• WHAT IS NEEDED
Copy out the entries that come next, exactly.

• WORKING DATA
Simulation summary

Q: What does r2SCAN give for Ge3 Rh1 Ru2 (P2_12_12_1)?
A: The bulk modulus B is 163 GPa.

Q: What does HSE06 give for CsGe4BSe10 (I-4)?
A: The computed minimum direct band gap is 2.94 eV and the computed electronic band gap E_g with SOC included is 2.71 eV.

Task: estimate the r2SCAN result for Ba1 Nb1 O6 Sr1 Zr1 (F-43m).
Answer: bulk modulus B 175 GPa

Task: estimate the r2SCAN result for Ga1 In15 O24 (R-3).
Answer: ΔE_f -1.9 eV per atom

Task: estimate the r2SCAN result for Mn5Fe2Co12 (R3).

• EXERCISE RESPONSE
Simulation summary

Q: What does r2SCAN give for Ge3 Rh1 Ru2 (P2_12_12_1)?
A: The bulk modulus B is 163 GPa.

Q: What does HSE06 give for CsGe4BSe10 (I-4)?
A: The computed minimum direct band gap is 2.94 eV and the computed electronic band gap E_g with SOC included is 2.71 eV.

Task: estimate the r2SCAN result for Ba1 Nb1 O6 Sr1 Zr1 (F-43m).
Answer: bulk modulus B 175 GPa

Task: estimate the r2SCAN result for Ga1 In15 O24 (R-3).
Answer: ΔE_f -1.9 eV per atom

Task: estimate the r2SCAN result for Mn5Fe2Co12 (R3).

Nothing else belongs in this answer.